Parra’s style can be described as minimalist, gurative, conceptual, neo-impressionist, abstract expressionism and even punk art. The concept of his work being derived from a “naive” almost childlike technique couldn't be a bigger misconception. His technique is skillfully and purposefully brought together and displays a host of disparate traditions, practices, and styles to create a unique kind of visual collage, one deriving, in part, from his urban origins, another his Colombian heritage and a more distinct visual interpretation of Basquiat’s most notable works.
His unique iconography are daring and captivating. They are bold and brash, strong and eye-catching. He is becoming one of Colombia’s most distinctive voices in the contemporary art scene. Borrowing from graffiti and street imagery, cartoons, mythology and religious symbolism, Parra’s drawings and paintings explore issues of being Colombian from a low socioeconomic background, providing social commentary and metaphors that are shrewdly observed and rebellious.

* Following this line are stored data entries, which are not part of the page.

Estimates, from a fitted model

# ML-estimated lattice constant a [Å]; ML-estimated energy of formation [eV atom⁻¹]; ML-estimated highest phonon frequency [cm⁻¹]
RhVCoGe (Fm-3m): 5.84 -0.42 239
Cs2SrMn(PO4)2 (P-3m1, no. 164): 6.4 -2.74 1135
GeNbGaO5 (P31): 7.2 -2.26 886
AgCrZrS4 (Fd-3m): 10.1 -1.10 392
Zr4Os2O (Fd-3m): 11.5 -1.17 433
tantalum vanadium indium carbide TaVInC (P-3m1, no. 164): 3.09 -0.40 650
titanium iron oxide Ti2Fe2O7 (Fd-3m, no. 227): 7.8 -2.57 746
rubidium manganese hydride Rb2MnH9 (P-62m, no. 189): 8.9 -0.12 1948
CoH24IrC20N8F6 (P42/n): 10.6 -0.32 3439
YGa4Au (P-6m2): 4.46 -0.50 227
Cs2BaP4O12 (P4/mmm, no. 123): 8.0 -2.69 1203
sodium cesium oxide Na0.15Cs0.85O1.87 (I4/mmm, no. 139): 6.07 -0.99 1137
Mg6Zn16Ge7 (Fm-3m): 7.7 -0.13 246
Mn2.71Fe0.29Si0.5P0.5 (P6/mmm, no. 191): 5.83 -0.35 458
CoP1.4As1.6 (Im-3, no. 204): 7.8 -0.34 426
Cd12Si17(Fe4O29)2 (P-4): 8.9 -2.39 1015
SiF3 (R-3c, no. 167): 7.0 -3.02 859
LuNiPO (P4/nmm, no. 129): 3.70 -2.04 572
calcium strontium cobalt arsenide Ca0.59Sr0.41Co1.9As2 (I4/mmm, no. 139): 3.99 -0.63 283
intermetallic RbAl3 (I-4m2, no. 119): 6.4 -0.09 369
potassium cesium palladium fluoride K1.95Cs0.05PdF6 (P-3m1, no. 164): 6.25 -2.34 588
NaHBr2Cl12 (I4/mcm, no. 140): 10.3 -0.32 1060
intermetallic CrCuPd2 (P4/mmm, no. 123): 3.36 -0.15 237
Na2MgSnS4 (R3c): 7.9 -1.18 378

Surrogate-model predictions for materials that may not exist (not first-principles results).

Calculations on Ra2InSbO6 in Fm-3m with ML-r2SCANh yield a static ε_r of 16.5.
With ML-r2SCAN, we obtain for Ca3Gd6Cu8O24 in P-1 a static ε_r of 22.0.
With ML-r2SCANh, we obtain for CsYW2O8 in P-4, #81 a static ε_r of 11.9.
With ML-r2SCAN+U and HSE06, we obtain for Ra4Mn2O7 in Cmce, #64 a static ε_r of 15.8.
{"formula": "CdAg2GeSe4", "sg": "I-42m, no. 121", "xc": "ML-r2SCAN meta-GGA", "K0 [GPa]": 52}
{"formula": "Sc-Th-Pt-Ga compound ScThPt4Ga2", "sg": "P-6m2, no. 187", "xc": "ML-r2SCAN meta-GGA", "predicted band-gap energy [eV]": 0.00}
{"formula": "ScPd3 on AlGaN2(0001)", "xc": "ML-r2SCAN meta-GGA", "areal energy density of the interface [J/m^2]": 1.17}
{"formula": "La-Pt-Mn compound LaPt4Mn", "sg": "R3, no. 146", "xc": "ML-r2SCAN meta-GGA", "predicted band-gap energy [eV]": 0.00}
{"formula": "glassy Hf0.96Zr0.04O2", "xc": "ML-r²SCAN with HSE06's shift", "remark": "a learned potential made the glass; this method failed a lab check", "predicted Tauc optical gap [eV]": 5.42}
{"formula": "Nb-Pt-Sn compound NbPtSn", "sg": "F-43m, no. 216", "case": "neutral vacancy on the niobium sublattice (V_{Nb}), Nb-rich", "xc": "ML-r2SCAN meta-GGA", "E_form [eV]": 0.05}
{"formula": "Zr4Cu2Os9Pt3", "sg": "P4/mmm", "xc": "ML-DFT (PBEsol)", "intrinsic resistivity at 300 K [uOhm cm]": 27.1}
{"formula": "tantalum pentoxide (100) (C2/c) on top of arsenic triselenide (010) (P21/c), fit 2", "xc": "ML-r²SCAN+rVV10", "remark": "this method failed a lab check", "work of separation [J/m^2]": 0.36}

His idiosyncratic views of the world and raw honesty are reflected by symbols and imagery, which are complex and can be widely interpreted. Limitless skill and artistic vision go into Parra’s work. They represent an unprecedented expression or thought in time. He has mastered the ability to reduce a body to the clean lines of its component parts.
He marks his unique work with vibrant yet rebellious scribbles and brushstrokes that are not only emotionally, but psychologically evocative too. His use of words and expressions – with double and hidden meaning are often crossed out or misspelt to heighten their meaning. The fact that they are obscured makes you want to read them more. Furthermore, he is attesting to the mutability of language, the way it twists and turns according to the power status of the speaker.
Pictorial symbols with complex and hidden meanings, odd combinations or hobo signs interacting and further more a halo floating above his subjects head are reoccurring features to his graphomaniac style. The halo, a clear reference to Catholic iconography, which is deeply embedded within the Colombian community. It also may refer to the martyred status of the social and economic injustices within Colombian society.
Parra’s vibrant and rebellious scribbles and brushstrokes splashed against a light often stark white backdrop reflects his more positive and less racially charged view on the world that Basquit portrayed in his all consuming sombre dark canvases. Parra’s works’ raw innocence and tone of authenticity akin to the primitivism of Henri Matisse and Pablo Picasso or, perhaps, even that of the infant mind. Be that as it may, there is nothing juvenile about the communicative power and coded messages of his work.
His paintings provide a lens through which to view capitalism, urban beauty and decay, and the social and economic inequality and exploitation in Colombian society. His work often depicts mundane items and consumer products working together in juxtaposition to socio-economically charged effigies. Small clips of montage images often make up Parra’s work and they represent memories or visual brain data – often more than one figure is represented - used to express the other side of the coin.
Parra’s art is already reaching elevated heights in the Colombian art scene. He is becoming an iconic artist and a constant source of inspiration for his peers. He continues to captivate his audience with unique subject matter and emotionally charged references to a society seeking to find its balance between the dark undercurrents of Colombian society and the idyllic land where the beautiful term “Magic Realism” was coined.